Wednesday, June 22, 2016

Ethnic Balance Shifting Against Moscow East of the Urals

By Paul Goble

In Soviet times, the predominantly Russian Slavic share of the population east of the Urals rose to 80 percent, overwhelming the non-Russians there and ensuring Moscow’s control. This eastward migration of Slavs came about both as a result of state coercion under Joseph Stalin and thanks to large subsidies for workers prepared to live far from European Russia. But with the collapse of subsidies starting in Mikhail Gorbachev’s time, the Slavic share of the population in that enormous region has fallen to 60 percent, with the non-Slavic share rising to 40 percent. If current trends continue, the two groups will be roughly equal in size within a decade, and the non-Russians will be a majority within two—a shift that parallels but is far greater and more rapid than that of Russia as a whole.

That is the conclusion of Yury Aksyutin, a specialist on demography and ethnic regions, in an article in the current issue of Novyye Issledovaniya Tuvy (, June 2). Aksyutin focuses on the change in the ethnic composition of populations of specific regions and republics. His research shows non-Russians increasing relative to Russians in many of these territories even more rapidly than they are in Siberia and the Russian Far East as a whole. If anything, this trend is intensifying as aging Russian populations die off or depart and younger non-Russian groups have more children—even though their fertility rates are falling toward all-Russia averages, as Russian scholars invariably point out.

This trend has important domestic and foreign policy implications. Domestically, it almost certainly means that non-Russians in the titular republics will demand more positions be given to them rather than to Russian minders. This could set the stage for conflicts both within the political elite and in broader society, between the newly self-confident rising non-Russian populations and the declining and departing ethnic-Russian ones.
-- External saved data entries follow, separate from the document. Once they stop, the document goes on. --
ML estimates for real and hypothetical materials (not first-principles results)

Compound, Functional, Remark, Electron barrier from the first layer into the second [eV]
PbTixGe1−xO3 (x = 0.25)/KxAg1−xTaO3 (x = 0.5) heterostructure (substrate: SrTiO3(001)), an ML model of a dielectric-dependent hybrid + SOC, this method failed a lab check, 0.19
β-(AlxIn1−x)2O3 (x = 0.75)/β-Al1.25In0.5Ga0.25O3 heterostructure (substrate: β-Al0.5In0.5GaO3(001)), an ML model of a dielectric-dependent hybrid + SOC, this method failed a lab check, -0.34
SrSn0.25Ti0.75O3/PbTiO3 on PrScO3(001), an ML model of a dielectric-dependent hybrid + SOC, this method failed a lab check, -0.23
SrTiO3/CaHfxSn1−xO3 (x = 0.25) heterostructure (substrate: SrZrO3(001)), an ML model of a dielectric-dependent hybrid + SOC, this method failed a lab check, 0.93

If Moscow concedes the point to the non-Russians, it will have less leverage over these areas; if it does not, it will face a new round of rising nationalism and various kinds of ethnic assertiveness, possibly including a restart of the parade of sovereignties, which in the early 1990s threatened to break apart the Russian Federation (, June 17).

And internationally, it has an impact on Russian national security. Compared to ethnic Russians, the non-Russians in Siberia and the Russian Far East are far more welcoming of the Chinese and Mongolians, viewing them as fellow Asiatics who have also been oppressed by “European” colonial powers. That has already led to a resurgence of pan-Mongol thinking about the Tuvins and to greater cultural and economic ties between Beijing and leaders of the non-Russian regions of Russia east of the Urals. As the population shift continues and the Russian economy declines, such relationships will only multiply and deepen, adding to Moscow’s security concerns about the expansion of Chinese influence there.

One immediate consequence is already apparent: Many of the non-Russians in this region are choosing to study Chinese as their preferred second or third language and are attending universities in China.